Gossamer Gear Lightrek 3 Trekking Pole Review - 5
Using the 2008 BackpackingLight Pole Stiffness Test, a pack is loaded with twenty-five pounds of water and positioned at the center of pole supported at a 110-centimeter length. Deflection was then measured and found to be 5.1 centimeters.

On the trail, the Lightrek 3 poles have a very comfortable balance of stiffness and flexibility. They feel reasonably stiff when pushing off, adding efficiency during high mileage days and inspiring confidence during tricky descents. They are also very comfortable on the trail, flexing somewhat when absorbing harsh impacts. This balance between rigidity and flexibility was very functional.

In addition to being stiffer than previous models, I also found these poles to be much more durable. Despite many months of serious use, ranging from snowshoeing to off-trail scrambling to trips carrying 50+ pound loads of a child and gear, the Lightrek 3 poles had zero durability issues. I was very hard on them and never felt the need to treat them gently (except when avoiding placements between rocks or wood slats - a real danger zone for trekking poles).

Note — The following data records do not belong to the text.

{"formula": "trigonal V5Mo", "sg": "P-3m1, trigonal", "xc": "Meep, on r2SCAN", "polarization extinction ratio (PER) of the wire grid at 365 nm [dB]": 44.5, "wire-grid transmission for the passed polarisation at 365 nm [%]": 62}
{"formula": "orthorhombic BeVS3", "sg": "Cmc21, orthorhombic", "xc": "time-dependent r2SCAN", "energy of the dominant peak in the electron energy-loss spectrum from time-dependent DFT [eV]": 19.6}
{"formula": "ZrTaN", "sg": "P4/nmm", "xc": "r²SCAN", "intermediate-to-maximum principal plasma frequency ratio": 1, "flat-surface absorptance averaged over the solar spectrum [%]": 41, "daylight transmittance at a film thickness of 200 nm [%]": 0.00, "plasmonic figure of merit −ε′/ε″ at 555 nm": 0.32, "optical reflectance for 555 nm light [%]": 54, "polarization contrast in reflectance at 555 nm [points]": 7}
{"formula": "AlVO4", "sg": "P3121", "xc": "r²SCAN", "cell volume per atom [Å^3/atom]": 15.5}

{"formula": "the gas-phase dissociative ionization e⁻ + MoHF5 → MoF5⁺ + H + 2 e⁻", "xc": "CCSD(T)//ωB97X-D3(BJ)", "remark": "not checked against measurements; some of this molecule's thresholds have a large triples correction", "0 K thermochemical limit for the reaction [eV]": 11.27}
{"formula": "gas-phase dissociative electron attachment e⁻ + InH3(NCMe) → InH2(NCMe)⁻ (as loosely held pieces) + H", "case": "NCMe: acetonitrile", "xc": "r2SCAN-D4//ωB97X-D3(BJ)", "remark": "not checked against measurements", "0 K thermochemical limit for the reaction [eV]": 1.68}
{"formula": "gas-phase reaction e + Cr(PF3) → Cr⁺ + PF3 + 2e", "xc": "ωB97M-V//ωB97X-D3(BJ)", "remark": "not checked against measurements", "0 K thermochemical limit for the reaction [eV]": 6.75}
{"formula": "the gas-phase ion-pair formation e⁻ + P(NH2)3 → P(NH2)2⁺ + NH2⁻ + e⁻", "xc": "ωB97M-V//ωB97X-D3(BJ)", "remark": "not checked against measurements", "0 K thermochemical limit for the reaction [eV]": 8.79}
{"formula": "the gas-phase dissociative electron attachment e⁻ + InHMe2 → InMe2⁻ + H", "xc": "CCSD(T)//ωB97X-D3(BJ)", "remark": "not checked against measurements", "0 K thermochemical limit for the reaction [eV]": 1.70}
{"formula": "gas-phase dissociative ionization e⁻ + CH3C≡CH → CH2C≡CH⁺ + H + 2 e⁻", "case": "parent molecule: propyne", "xc": "B2GP-PLYP-D3(BJ)//ωB97X-D3(BJ)", "remark": "this method's mean absolute error is over its lab check's limit", "0 K thermochemical limit for the reaction [eV]": 12.41}
{"formula": "dissociative ionization of gaseous MoBr5 into MoBr4 + Br⁺ + 2 e⁻ by electron impact", "xc": "ωB97M-V//ωB97X-D3(BJ)", "remark": "not checked against measurements", "0 K thermochemical limit for the reaction [eV]": 12.67}
{"formula": "the gas-phase ion-pair formation e⁻ + Co(EtCp)2 → Co(EtCp)⁺ + EtCp⁻ + e⁻", "xc": "ωB97M-V//ωB97X-D3(BJ)", "remark": "not checked against measurements", "0 K thermochemical limit for the reaction [eV]": 8.48}
{"formula": "C2H5⁺ + Cl + 2e⁻ channel in electron ionization of gaseous C2H5Cl", "case": "parent molecule: chloroethane", "xc": "B2GP-PLYP-D3(BJ)//ωB97X-D3(BJ)", "remark": "this method's mean absolute error is over its lab check's limit", "0 K thermochemical limit for the reaction [eV]": 11.57}
{"formula": "gas-phase dissociative ionization e⁻ + YCl2(OMe) → YCl2⁺ + OCH3 + 2 e⁻", "xc": "B2GP-PLYP-D3(BJ)//ωB97X-D3(BJ)", "remark": "not checked against measurements", "0 K thermochemical limit for the reaction [eV]": 11.67}
{"formula": "gas-phase dissociative electron attachment e⁻ + Mg(NEtMe)(OH) → Mg(OH)⁻ + NEtMe", "xc": "B2GP-PLYP-D3(BJ)//ωB97X-D3(BJ)", "remark": "not checked against measurements", "0 K thermochemical limit for the reaction [eV]": 1.85}
{"formula": "the gas-phase dissociative ionization e⁻ + GeH2(OH)2 → GeH2(OH)⁺ + OH + 2 e⁻", "xc": "CCSD(T)//ωB97X-D3(BJ)", "remark": "not checked against measurements", "0 K thermochemical limit for the reaction [eV]": 12.02}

These are poles I feel I can really count on.

Gossamer Gear Lightrek 3 Trekking Pole Review - 6
Whether jumping off rocks with a fifty-pound pack (including my son, Henry) or climbing steep hills in the snow (my brother, Greg, on Rainier), the Gossamer Gear Lightrek poles proved both confidence-inspiring and durable.

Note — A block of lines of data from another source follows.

Computed values

Task: estimate the r²SCAN result for Ba3Al10TiO20 (C2/m).
Answer: rms vibrational amplitude of Ba in the a direction at 298 K 0.082 Å, RMS atomic displacement (Ba, b axis, 298 K) 0.096 Å, √⟨u_c²⟩ of Ba at 298 K 0.095 Å, rms vibrational amplitude of Al in the a direction at 298 K 0.067 Å, RMS atomic displacement (Al, b axis, 298 K) 0.064 Å and √⟨u_c²⟩ of Al at 298 K 0.063 Å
formula	symmetry	functional	net magnetization [μB per atom]
BiSc7In24S48	R3	r²SCANh	0.00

| compound | symmetry | case | method | calculated energy band gap [eV] | experiment |
|---|---|---|---|---|---|
| Zr2PdZn2 | P4/mbm | (100) surface, 10.0 Å film | HSE06 | 0.00 | - |
| Pd8SbSe2 | C2/m | (100) surface, 20.9 Å film | HISS | 0.00 | - |
| NiAs-type titanium(II) selenide | - | (11-20) slab, d_slab = 10.1 Å | HSE06 | 0.00 | - |
| tetragonal Al3PdSr | I4mm, tetragonal | (100) slab, d_slab = 13.0 Å | optB86b-vdW | 0.00 | - |
| monoclinic BiCaO2Cl | P21/m, monoclinic | (001) slab, d_slab = 14.9 Å | HSE06 | 4.70 | - |
| orthorhombic NbCuK2Se4 | Fddd, orthorhombic | (010) slab, d_slab = 16.7 Å | HSE06 | 1.96 | - |
| tetragonal GeSc2Te4 | I-4m2, tetragonal | (100) slab, d_slab = 14.6 Å | HSEsol | 1.14 | - |
| CdF2 | P42/mnm | (110) surface, 14.5 Å film | HSE06 | 4.47 | bulk CdF2 (Fm-3m): band gap 8.0 eV (approximate value) |
| monoclinic InYBi2O6 | Pc, monoclinic | - | PBEsol | 2.94 | - |
| cubic Rh6Sc2B | Fm-3m, cubic | (111) slab, d_slab = 13.7 Å | HSEsol | 0.00 | - |
| Ti4Ga5Sn | P4/m | - | HSE06 | 0.00 | - |
| GdBiS3 | Cm | - | HSE06 | 2.78 | - |
| orthorhombic In4AgCuAs2Te4 | C222, orthorhombic | - | HSE06 | 0.50 | - |
| monoclinic Bi2AgF8 | C2/m, monoclinic | (110) slab, d_slab = 10.5 Å | LDA | 0.00 | - |
| Hf4NiSi | P4/mcc | (101) surface, 8.0 Å film | HSE06 | 0.00 | - |
| KMoPO5Cl | P4/nmm | (100) surface, 6.4 Å film | HISS | 4.18 | - |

Simulation summary

Task: estimate the r²SCAN+rVV10 result for the reaction Si-O + H2 → Si-H + H-O of one molecule with one Si-O bond in SiO2 glass with six Si atoms per OH group (represented by Si36O75H6) (at one 1.63 Å bond picked for a low product, with the attacked Si bonded to 4 O, and the leaving O to 2 Si at an angle of 125° to the bond) (remark: this method missed its lab check on reaction energies; the glass is a bond-switching model).
Answer: reaction free energy (25 °C, 1 bar of each gas) 1.12 eV, reaction free energy (400 °C, 1 bar of each gas) 1.57 eV and reaction free energy (900 °C, 1 bar of each gas) 2.17 eV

With such a solid performance increase and no increase in weight, there must be a catch somewhere; in this case, it’s the cost. With the Lightrek 3, the cost has increased from $96 to $130 - ouch! That said, improved stiffness and durability and a much more usable tip make this a worthy increase. When compared to other poles in this class, the Gossamer Gear poles are still an excellent value and a purchase that I would highly recommend.

What’s Unique

These are the lightest trekking poles on the market and they have increased in stiffness more than 40%, while having a weight increase of exactly 0%. The added stiffness and durability makes them poles that would satisfy the needs of both ultralight and traditional backpackers. They are stellar performers.

Recommendations for Improvement

All of my complaints of previous Gossamer Gear poles have been addressed with the Lightrek 3. After testing a prototype pole that had even larger shafts, I feel that Gossamer Gear has found a real sweet spot in pole performance with the Lightrek 3. I wouldn’t change a thing.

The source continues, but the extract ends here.